Segment Start: EXCERPT PROVIDED
THERE WILL BE MORE / RED, BLACK AND IGNORANT
Cock Tavern, London NW6
Opened 29 October / 2 November, 2010
* / **
    
The Cock's current repertoire includes a wicked 20-minute parody of the work of Edward Bond entitled There Will Be More. Taking his cue from the infamous baby-stoning in Bond's 1965 play Saved, the author here has a mother suffocate her twin sons in their cradle whilst her husband is dressing for a regimental dinner; on discovering her deed, the colonel is so morally outraged that he rapes her. I imagined a TV ad: "New, stronger formula Edward Bond – when one dead baby just isn't enough."
    
There are two significant faults to the piece, however. Firstly, it isn't as short and sweet as such a parody needs to be, but is followed after the interval by 75 minutes more of the same, as the mother returns from a bombed-out madhouse 18 years later to encounter her husband and one of the also-twin offspring of the rape; and secondly, it isn't a parody at all but was actually written by Edward Bond.
Segment End: EXCERPT PROVIDED
*YOUR INSTRUCTIONS*. List every length of time, in minutes or years, that the theater review mentions.
Segment Start: MATERIAL PROVIDED
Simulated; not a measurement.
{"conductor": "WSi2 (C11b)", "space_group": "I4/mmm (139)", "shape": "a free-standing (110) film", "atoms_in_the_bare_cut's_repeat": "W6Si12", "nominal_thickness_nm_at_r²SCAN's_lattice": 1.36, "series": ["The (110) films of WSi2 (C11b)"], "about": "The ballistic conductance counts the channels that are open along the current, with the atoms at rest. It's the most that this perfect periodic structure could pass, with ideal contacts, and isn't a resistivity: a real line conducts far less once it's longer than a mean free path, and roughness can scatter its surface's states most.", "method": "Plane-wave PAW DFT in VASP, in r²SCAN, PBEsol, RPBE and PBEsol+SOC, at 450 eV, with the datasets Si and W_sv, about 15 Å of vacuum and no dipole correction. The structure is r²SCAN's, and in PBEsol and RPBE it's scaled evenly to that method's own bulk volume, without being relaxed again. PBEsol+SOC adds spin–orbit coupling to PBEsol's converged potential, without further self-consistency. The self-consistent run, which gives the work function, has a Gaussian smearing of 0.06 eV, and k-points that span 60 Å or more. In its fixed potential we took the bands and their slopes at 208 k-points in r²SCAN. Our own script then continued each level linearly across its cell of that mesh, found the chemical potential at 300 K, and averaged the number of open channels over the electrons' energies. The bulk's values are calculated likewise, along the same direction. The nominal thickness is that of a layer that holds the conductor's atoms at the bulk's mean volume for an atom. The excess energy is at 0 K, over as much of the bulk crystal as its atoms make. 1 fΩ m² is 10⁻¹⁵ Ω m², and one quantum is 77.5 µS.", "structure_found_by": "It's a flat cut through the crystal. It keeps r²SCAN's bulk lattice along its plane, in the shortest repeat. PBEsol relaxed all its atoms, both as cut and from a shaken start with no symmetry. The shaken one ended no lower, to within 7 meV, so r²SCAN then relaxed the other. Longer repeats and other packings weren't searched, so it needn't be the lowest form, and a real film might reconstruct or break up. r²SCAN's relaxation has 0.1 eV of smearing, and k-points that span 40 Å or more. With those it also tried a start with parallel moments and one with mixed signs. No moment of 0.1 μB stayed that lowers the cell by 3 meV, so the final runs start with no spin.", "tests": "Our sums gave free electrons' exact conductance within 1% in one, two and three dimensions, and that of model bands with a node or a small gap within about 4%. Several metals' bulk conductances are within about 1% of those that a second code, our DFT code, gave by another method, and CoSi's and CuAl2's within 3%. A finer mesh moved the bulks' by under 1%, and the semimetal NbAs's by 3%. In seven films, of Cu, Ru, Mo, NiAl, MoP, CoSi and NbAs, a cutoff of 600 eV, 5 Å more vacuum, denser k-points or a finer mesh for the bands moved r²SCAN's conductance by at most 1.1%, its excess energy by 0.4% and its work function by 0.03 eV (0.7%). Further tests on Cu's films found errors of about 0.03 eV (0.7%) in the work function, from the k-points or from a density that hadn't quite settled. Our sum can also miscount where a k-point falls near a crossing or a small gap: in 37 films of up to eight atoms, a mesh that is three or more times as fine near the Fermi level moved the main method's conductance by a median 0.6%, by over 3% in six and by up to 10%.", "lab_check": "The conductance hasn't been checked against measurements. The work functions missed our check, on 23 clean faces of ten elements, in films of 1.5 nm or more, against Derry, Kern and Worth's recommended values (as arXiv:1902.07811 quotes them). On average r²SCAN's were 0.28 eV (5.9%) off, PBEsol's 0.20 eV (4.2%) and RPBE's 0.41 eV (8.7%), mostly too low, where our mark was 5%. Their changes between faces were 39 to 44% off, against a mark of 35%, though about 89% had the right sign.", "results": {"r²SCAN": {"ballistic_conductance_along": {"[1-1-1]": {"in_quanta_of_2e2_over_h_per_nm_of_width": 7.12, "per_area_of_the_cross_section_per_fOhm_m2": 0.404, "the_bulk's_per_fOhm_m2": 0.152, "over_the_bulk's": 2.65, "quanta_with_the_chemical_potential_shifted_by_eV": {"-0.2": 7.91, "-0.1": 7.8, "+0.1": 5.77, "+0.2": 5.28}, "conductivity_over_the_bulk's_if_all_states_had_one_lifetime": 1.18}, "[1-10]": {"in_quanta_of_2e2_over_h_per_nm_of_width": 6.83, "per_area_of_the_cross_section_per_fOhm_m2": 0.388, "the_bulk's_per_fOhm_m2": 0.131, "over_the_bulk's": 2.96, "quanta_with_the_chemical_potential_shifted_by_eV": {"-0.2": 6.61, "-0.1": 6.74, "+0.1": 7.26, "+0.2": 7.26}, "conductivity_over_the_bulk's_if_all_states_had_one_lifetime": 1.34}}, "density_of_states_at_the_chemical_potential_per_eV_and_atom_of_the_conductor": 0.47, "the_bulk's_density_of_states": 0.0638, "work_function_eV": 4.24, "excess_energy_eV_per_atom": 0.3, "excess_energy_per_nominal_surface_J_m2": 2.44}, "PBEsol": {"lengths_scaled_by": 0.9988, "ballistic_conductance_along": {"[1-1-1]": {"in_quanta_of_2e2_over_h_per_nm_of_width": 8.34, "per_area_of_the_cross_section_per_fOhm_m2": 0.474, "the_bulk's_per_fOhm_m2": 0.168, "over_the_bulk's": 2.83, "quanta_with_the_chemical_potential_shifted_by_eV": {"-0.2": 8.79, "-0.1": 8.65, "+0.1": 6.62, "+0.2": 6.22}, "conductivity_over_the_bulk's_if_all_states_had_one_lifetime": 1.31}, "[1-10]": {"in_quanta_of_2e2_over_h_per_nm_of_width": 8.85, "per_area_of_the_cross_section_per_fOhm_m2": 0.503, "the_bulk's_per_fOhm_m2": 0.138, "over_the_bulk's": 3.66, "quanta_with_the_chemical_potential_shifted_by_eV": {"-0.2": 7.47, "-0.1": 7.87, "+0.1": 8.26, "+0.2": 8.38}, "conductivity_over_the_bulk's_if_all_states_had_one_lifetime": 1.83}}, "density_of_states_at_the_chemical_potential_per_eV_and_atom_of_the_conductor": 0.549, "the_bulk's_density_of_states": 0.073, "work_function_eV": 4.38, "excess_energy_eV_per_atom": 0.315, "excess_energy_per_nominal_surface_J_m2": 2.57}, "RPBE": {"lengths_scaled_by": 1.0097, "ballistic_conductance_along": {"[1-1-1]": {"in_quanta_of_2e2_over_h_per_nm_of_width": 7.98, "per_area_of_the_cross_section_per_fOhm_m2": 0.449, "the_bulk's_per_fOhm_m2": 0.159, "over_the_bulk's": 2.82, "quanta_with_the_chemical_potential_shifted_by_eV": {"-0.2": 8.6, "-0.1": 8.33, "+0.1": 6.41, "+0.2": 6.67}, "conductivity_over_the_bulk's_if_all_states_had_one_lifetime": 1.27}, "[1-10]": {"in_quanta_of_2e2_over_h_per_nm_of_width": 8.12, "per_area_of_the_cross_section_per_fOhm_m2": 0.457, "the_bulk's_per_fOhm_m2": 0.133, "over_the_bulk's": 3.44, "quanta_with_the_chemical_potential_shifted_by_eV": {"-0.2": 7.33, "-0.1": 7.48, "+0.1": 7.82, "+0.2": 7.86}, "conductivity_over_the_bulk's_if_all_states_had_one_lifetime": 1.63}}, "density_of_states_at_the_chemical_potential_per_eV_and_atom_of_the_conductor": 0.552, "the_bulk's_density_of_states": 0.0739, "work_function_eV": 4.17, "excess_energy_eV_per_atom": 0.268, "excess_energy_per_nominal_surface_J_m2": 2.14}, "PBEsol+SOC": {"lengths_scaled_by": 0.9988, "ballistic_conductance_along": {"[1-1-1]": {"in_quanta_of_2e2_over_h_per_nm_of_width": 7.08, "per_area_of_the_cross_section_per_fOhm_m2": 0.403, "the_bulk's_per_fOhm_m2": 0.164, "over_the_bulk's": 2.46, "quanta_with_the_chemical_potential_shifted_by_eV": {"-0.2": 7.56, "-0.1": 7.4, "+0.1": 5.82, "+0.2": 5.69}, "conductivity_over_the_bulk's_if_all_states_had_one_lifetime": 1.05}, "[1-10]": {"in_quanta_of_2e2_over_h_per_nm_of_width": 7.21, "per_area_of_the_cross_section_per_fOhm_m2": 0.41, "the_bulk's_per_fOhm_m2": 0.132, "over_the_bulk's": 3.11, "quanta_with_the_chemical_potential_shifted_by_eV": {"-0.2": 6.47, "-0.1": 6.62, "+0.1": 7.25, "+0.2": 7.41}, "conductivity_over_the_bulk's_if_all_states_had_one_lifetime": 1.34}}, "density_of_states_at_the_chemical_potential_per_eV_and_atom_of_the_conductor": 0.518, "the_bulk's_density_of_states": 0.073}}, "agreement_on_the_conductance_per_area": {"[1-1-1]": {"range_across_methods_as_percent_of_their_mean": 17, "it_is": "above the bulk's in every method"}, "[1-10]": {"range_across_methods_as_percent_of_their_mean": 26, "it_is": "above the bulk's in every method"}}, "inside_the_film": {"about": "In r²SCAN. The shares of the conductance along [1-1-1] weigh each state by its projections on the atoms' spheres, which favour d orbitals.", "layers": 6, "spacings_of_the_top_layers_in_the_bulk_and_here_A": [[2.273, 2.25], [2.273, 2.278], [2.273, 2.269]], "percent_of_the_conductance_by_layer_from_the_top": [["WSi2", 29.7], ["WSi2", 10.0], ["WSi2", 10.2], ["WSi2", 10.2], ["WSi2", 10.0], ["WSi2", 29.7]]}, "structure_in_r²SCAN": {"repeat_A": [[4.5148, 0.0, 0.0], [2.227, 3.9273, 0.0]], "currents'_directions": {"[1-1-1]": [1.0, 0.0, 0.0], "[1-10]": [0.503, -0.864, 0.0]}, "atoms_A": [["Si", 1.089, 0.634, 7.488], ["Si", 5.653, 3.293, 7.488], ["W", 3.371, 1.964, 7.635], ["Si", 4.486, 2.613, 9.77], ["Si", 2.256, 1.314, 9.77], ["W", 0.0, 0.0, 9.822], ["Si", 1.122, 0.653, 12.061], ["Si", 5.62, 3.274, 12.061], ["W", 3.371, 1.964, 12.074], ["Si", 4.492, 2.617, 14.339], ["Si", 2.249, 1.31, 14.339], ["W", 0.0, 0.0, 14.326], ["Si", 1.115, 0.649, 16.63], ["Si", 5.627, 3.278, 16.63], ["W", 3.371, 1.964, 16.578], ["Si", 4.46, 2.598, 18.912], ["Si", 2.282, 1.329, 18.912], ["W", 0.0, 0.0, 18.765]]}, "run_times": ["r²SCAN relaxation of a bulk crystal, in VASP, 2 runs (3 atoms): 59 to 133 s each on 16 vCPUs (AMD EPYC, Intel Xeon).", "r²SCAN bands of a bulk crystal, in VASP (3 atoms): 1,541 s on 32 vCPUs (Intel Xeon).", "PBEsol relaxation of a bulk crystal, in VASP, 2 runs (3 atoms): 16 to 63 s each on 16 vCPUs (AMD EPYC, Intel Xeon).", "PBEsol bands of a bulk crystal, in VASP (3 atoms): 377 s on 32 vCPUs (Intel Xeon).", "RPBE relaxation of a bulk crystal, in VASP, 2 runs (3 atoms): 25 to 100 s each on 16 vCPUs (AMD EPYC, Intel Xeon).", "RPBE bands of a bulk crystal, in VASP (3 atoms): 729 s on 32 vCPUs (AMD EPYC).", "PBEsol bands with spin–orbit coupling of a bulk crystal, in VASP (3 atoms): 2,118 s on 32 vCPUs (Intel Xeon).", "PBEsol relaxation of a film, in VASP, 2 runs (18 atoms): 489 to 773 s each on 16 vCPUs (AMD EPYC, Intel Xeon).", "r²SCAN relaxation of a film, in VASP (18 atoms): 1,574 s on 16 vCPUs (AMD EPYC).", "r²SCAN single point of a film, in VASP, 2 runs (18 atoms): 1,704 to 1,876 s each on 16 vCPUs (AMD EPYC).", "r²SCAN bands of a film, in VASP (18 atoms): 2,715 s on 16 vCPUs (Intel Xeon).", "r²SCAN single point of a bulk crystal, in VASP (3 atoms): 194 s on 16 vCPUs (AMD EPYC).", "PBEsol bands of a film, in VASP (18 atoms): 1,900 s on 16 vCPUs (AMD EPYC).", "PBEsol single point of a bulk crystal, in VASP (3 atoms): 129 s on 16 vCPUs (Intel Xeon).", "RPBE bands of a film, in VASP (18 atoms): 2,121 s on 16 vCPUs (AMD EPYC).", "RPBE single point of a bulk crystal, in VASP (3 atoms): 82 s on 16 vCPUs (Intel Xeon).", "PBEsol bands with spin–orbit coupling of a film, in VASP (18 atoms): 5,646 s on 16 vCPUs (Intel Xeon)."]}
Segment End: MATERIAL PROVIDED
Segment Start: MATERIAL PROVIDED
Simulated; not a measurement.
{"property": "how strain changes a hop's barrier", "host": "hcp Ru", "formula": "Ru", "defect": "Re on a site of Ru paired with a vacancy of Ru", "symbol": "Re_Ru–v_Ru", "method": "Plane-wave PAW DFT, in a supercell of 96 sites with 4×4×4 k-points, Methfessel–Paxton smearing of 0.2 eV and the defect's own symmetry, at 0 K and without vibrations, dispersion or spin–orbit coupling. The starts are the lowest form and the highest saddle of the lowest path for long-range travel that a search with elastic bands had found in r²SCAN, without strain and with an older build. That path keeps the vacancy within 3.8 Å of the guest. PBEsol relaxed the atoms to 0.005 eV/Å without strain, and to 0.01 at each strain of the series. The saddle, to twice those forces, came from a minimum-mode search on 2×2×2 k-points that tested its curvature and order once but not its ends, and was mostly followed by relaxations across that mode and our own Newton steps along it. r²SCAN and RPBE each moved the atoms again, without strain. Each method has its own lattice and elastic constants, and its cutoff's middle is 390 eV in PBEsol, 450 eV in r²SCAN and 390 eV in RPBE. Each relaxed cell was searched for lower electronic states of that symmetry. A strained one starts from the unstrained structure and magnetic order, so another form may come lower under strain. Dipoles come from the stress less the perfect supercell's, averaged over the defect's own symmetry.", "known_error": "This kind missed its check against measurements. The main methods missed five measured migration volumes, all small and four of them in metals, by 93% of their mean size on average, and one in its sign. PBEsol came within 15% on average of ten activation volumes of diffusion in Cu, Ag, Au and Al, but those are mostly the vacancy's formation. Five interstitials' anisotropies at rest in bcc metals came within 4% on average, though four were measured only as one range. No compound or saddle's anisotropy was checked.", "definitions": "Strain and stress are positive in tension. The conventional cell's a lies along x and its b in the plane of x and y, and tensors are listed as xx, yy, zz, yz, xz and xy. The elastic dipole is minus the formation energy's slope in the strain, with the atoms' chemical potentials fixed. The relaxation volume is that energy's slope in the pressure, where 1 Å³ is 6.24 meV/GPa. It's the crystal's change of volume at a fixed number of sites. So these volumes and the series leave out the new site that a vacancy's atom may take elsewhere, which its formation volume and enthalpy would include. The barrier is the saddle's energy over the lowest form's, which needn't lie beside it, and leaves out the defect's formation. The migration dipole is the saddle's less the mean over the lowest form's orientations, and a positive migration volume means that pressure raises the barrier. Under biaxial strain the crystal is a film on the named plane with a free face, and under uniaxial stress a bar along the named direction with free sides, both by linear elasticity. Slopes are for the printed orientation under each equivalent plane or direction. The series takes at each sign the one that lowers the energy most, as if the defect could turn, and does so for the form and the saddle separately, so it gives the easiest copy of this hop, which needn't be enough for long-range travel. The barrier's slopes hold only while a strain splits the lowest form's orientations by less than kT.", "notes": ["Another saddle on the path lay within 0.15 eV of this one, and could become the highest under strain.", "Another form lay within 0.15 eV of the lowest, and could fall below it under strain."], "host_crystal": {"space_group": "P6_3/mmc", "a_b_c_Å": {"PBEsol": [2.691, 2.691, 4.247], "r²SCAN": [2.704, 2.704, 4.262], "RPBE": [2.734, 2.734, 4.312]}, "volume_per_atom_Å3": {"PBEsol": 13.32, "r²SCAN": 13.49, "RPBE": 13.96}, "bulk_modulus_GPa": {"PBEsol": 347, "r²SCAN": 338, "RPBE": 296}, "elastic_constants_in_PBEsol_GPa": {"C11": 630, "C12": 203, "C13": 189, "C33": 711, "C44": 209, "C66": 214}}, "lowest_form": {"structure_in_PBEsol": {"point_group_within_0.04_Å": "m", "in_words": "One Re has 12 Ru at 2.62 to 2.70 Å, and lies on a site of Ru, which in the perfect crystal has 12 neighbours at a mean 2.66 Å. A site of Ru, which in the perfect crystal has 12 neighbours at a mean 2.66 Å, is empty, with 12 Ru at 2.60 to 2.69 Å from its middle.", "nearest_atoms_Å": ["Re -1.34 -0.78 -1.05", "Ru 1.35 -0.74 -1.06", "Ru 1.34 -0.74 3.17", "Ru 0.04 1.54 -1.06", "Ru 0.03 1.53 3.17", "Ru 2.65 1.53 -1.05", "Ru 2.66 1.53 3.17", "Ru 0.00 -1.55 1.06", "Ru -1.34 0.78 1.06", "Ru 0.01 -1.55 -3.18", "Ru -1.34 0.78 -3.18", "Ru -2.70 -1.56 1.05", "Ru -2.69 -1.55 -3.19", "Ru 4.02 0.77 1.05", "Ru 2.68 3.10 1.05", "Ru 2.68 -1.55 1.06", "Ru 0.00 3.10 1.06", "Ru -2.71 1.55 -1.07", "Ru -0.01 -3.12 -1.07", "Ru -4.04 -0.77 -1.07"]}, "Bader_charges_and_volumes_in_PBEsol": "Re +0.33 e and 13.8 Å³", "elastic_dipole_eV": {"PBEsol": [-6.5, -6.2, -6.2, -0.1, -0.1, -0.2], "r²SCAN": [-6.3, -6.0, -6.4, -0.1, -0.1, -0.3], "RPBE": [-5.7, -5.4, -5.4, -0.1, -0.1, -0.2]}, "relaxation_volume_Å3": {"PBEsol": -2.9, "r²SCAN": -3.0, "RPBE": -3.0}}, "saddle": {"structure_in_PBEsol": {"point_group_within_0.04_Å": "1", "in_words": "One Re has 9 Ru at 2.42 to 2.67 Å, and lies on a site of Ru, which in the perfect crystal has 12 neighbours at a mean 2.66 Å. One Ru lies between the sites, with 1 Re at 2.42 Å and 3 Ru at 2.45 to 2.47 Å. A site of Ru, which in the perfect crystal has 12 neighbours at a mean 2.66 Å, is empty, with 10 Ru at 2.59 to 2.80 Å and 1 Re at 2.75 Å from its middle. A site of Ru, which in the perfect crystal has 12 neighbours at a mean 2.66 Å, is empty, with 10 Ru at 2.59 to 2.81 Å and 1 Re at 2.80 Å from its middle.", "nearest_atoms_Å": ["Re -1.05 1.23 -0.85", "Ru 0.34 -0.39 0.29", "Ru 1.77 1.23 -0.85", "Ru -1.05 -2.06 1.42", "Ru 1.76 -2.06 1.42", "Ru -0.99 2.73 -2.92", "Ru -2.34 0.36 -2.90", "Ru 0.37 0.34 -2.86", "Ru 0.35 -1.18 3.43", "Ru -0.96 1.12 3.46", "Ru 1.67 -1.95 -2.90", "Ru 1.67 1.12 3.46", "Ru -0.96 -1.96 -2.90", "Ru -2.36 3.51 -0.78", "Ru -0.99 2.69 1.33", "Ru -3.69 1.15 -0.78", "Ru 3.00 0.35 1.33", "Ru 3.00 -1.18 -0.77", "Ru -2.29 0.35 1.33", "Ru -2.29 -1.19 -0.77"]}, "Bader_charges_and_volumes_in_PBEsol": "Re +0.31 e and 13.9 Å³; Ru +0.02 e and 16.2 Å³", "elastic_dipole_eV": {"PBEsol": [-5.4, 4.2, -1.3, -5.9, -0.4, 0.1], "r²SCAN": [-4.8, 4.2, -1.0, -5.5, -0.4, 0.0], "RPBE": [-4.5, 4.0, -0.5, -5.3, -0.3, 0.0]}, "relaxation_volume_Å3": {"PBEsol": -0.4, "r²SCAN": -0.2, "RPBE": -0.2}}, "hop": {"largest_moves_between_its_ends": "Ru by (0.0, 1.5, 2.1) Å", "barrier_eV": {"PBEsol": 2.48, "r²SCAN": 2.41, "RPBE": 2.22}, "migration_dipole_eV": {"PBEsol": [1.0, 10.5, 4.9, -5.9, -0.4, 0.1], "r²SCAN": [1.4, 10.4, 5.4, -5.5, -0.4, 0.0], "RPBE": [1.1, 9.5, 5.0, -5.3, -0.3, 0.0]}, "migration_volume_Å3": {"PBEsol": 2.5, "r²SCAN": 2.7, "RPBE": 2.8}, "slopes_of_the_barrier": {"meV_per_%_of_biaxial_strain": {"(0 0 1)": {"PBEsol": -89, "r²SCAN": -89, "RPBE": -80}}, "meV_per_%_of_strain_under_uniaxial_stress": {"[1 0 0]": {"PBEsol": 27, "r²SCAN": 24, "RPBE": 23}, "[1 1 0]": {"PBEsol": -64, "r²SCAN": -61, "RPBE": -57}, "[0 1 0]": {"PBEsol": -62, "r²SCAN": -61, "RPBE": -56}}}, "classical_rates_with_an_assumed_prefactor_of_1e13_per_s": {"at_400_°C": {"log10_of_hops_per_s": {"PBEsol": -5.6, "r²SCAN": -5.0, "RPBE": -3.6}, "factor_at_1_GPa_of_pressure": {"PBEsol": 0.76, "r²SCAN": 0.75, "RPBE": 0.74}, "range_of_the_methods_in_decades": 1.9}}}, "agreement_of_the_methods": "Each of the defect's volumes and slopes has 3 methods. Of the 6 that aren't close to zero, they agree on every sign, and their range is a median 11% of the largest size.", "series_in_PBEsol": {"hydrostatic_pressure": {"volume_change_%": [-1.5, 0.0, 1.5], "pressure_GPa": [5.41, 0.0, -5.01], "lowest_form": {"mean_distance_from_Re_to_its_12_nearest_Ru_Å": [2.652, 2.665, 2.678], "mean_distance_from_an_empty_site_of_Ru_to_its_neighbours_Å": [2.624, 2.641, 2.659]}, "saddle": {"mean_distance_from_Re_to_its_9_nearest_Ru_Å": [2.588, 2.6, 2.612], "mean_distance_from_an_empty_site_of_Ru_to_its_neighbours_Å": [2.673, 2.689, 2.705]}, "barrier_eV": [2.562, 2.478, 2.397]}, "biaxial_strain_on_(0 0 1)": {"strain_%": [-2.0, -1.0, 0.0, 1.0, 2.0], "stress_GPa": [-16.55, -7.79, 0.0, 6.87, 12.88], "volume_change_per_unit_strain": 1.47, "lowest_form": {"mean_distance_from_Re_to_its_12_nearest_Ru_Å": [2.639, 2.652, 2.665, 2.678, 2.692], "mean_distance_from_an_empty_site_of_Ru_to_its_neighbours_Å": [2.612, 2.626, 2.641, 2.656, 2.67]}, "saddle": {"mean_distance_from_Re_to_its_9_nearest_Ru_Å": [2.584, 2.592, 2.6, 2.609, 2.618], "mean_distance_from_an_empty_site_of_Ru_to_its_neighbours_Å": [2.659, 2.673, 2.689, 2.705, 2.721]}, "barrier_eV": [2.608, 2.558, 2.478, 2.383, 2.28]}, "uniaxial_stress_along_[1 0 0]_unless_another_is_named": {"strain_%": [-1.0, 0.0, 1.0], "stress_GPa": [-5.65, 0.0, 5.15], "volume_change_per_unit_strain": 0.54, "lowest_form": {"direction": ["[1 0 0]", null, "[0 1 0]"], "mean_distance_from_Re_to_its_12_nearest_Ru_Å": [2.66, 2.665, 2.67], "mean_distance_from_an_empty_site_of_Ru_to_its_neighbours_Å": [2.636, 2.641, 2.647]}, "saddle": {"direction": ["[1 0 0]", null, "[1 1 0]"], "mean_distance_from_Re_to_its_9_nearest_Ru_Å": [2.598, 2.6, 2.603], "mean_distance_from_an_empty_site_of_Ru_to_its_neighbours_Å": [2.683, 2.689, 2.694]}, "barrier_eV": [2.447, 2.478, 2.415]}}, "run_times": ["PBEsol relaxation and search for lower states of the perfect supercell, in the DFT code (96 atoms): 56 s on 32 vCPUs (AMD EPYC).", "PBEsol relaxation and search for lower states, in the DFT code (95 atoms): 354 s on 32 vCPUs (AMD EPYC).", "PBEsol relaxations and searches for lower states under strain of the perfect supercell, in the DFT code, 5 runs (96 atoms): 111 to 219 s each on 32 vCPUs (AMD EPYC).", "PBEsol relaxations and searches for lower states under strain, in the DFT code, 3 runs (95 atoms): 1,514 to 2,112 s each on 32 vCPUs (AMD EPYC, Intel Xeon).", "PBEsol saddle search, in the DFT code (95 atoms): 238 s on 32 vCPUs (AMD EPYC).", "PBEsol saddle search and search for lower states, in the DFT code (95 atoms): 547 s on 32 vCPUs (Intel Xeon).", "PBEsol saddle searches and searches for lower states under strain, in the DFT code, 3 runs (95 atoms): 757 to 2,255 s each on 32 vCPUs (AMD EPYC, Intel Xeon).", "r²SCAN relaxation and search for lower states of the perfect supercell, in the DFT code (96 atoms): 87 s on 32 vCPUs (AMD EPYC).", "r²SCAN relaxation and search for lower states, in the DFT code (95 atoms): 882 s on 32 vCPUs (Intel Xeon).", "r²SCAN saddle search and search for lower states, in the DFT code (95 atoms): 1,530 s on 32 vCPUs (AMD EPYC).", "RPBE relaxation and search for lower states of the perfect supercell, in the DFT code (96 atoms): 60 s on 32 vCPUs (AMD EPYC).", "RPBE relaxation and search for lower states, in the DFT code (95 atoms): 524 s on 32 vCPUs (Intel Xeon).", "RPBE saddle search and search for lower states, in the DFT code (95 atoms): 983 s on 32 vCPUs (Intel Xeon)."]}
Segment End: MATERIAL PROVIDED
*TASK RESPONSE*.
- 20 minutes
- 75 minutes
- 18 years